I am receiving tons of tickets (every 2 minutes, 2 tickets) with

Subject
OTRS Scheduler Daemon Cron: ArticleSearchIndexRebuild

Body
Error: Active indexing process already running! Skipping...

What I did to get rid of this issue:

rebooted

started

Code: Select all

sudo -u otrs /opt/otrs/bin/otrs.Console.pl Maint::Ticket::FulltextIndexRebuildWorker --children 5 --limit 99999999 --force-pid

[*] still receiving the tickets

used above command based of this thread As of viewtopic.php?f=62&t=38498&p=171889&hil ... ..#p171889

Post by **Johannes** » 21 Feb 2022, 18:06

Hi,

what is the output of:

Code: Select all

bin/otrs.Console.pl  Maint::Ticket::FulltextIndex --status

What is the configuration of:

Code: Select all

Daemon::SchedulerCronTaskManager::Task###ArticleSearchIndexRebuild

Why did you manually started the reindexing, especially with those high numbers? This may lead to a high load -> Longer runtimes.
Usually the workers are handled by the daemon itself and not manually by the user. If you manually start the task, you block the daemon job for this, which leads to the error / warning mail you get.

Regards
Johannes

hkais · Post by **hkais** » 21 Feb 2022, 19:30

Johannes wrote: ↑21 Feb 2022, 18:06 what is the output of:
Code: Select all
bin/otrs.Console.pl  Maint::Ticket::FulltextIndex --status

Indexed Articles: 7.9% (649189/8241771)
it will take a while

Johannes wrote: ↑21 Feb 2022, 18:06 What is the configuration of:
Code: Select all
Daemon::SchedulerCronTaskManager::Task###ArticleSearchIndexRebuild

Screenshot_02682.png

Johannes wrote: ↑21 Feb 2022, 18:06 Why did you manually started the reindexing, especially with those high numbers? This may lead to a high load -> Longer runtimes.
Usually the workers are handled by the daemon itself and not manually by the user. If you manually start the task, you block the daemon job for this, which leads to the error / warning mail you get.

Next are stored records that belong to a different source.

Relaxed crystal structures

Ba2PmNbO6 (I4/m), relaxed in r2SCAN:
{"group": "I4/m", "cell": {"a": 6.026, "c": 8.647}, "sites": [["Ba", "4d", 0, 0.5, 0.25], ["Pm", "2a", 0, 0, 0], ["Nb", "2b", 0, 0, 0.5], ["O", "4e", 0, 0, 0.2682], ["O", "8h", 0.2258, 0.3127, 0]]}

BaNb2O6 (Amm2), relaxed in r2SCAN:
{"group": "Amm2", "cell": {"a": 8.043, "b": 5.665, "c": 5.681}, "sites": [["Ba", "2a", 0, 0, 0], ["Nb", "4c", 0.2646, 0, 0.5151], ["O", "2a", 0, 0, 0.4854], ["O", "2b", 0.5, 0, 0.4809], ["O", "8f", 0.2426, 0.2522, 0.2346]]}

Ba2Nb3O9 (P4/mmm), relaxed in r2SCAN:
{"group": "P4/mmm", "cell": {"a": 4.02, "c": 12.23}, "sites": [["Ba", "2g", 0, 0, 0.1753], ["Nb", "1c", 0.5, 0.5, 0], ["Nb", "2h", 0.5, 0.5, 0.3454], ["O", "1d", 0.5, 0.5, 0.5], ["O", "2f", 0, 0.5, 0], ["O", "2h", 0.5, 0.5, 0.1643], ["O", "4i", 0, 0.5, 0.3284]]}

Pm2Nb3O10 (I4/mmm), relaxed in r2SCAN:
{"group": "I4/mmm", "cell": {"a": 3.936, "c": 23.976}, "sites": [["Pm", "4e", 0, 0, 0.4016], ["Nb", "2a", 0, 0, 0], ["Nb", "4e", 0, 0, 0.1832], ["O", "4c", 0, 0.5, 0], ["O", "4e", 0, 0, 0.0813], ["O", "8g", 0, 0.5, 0.156], ["O", "4e", 0, 0, 0.2548]]}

I started it since it was reported in the other thread to solve my issue. I had before already the errors/warning.

Would have expected that the ArticleSearchIndexRebuild would detect an running cron and simply skip the execution for now. But not clear if it is intentionally implemented that way, to always report.

I am open to learn, what would have been the better approach to run the full rebuild?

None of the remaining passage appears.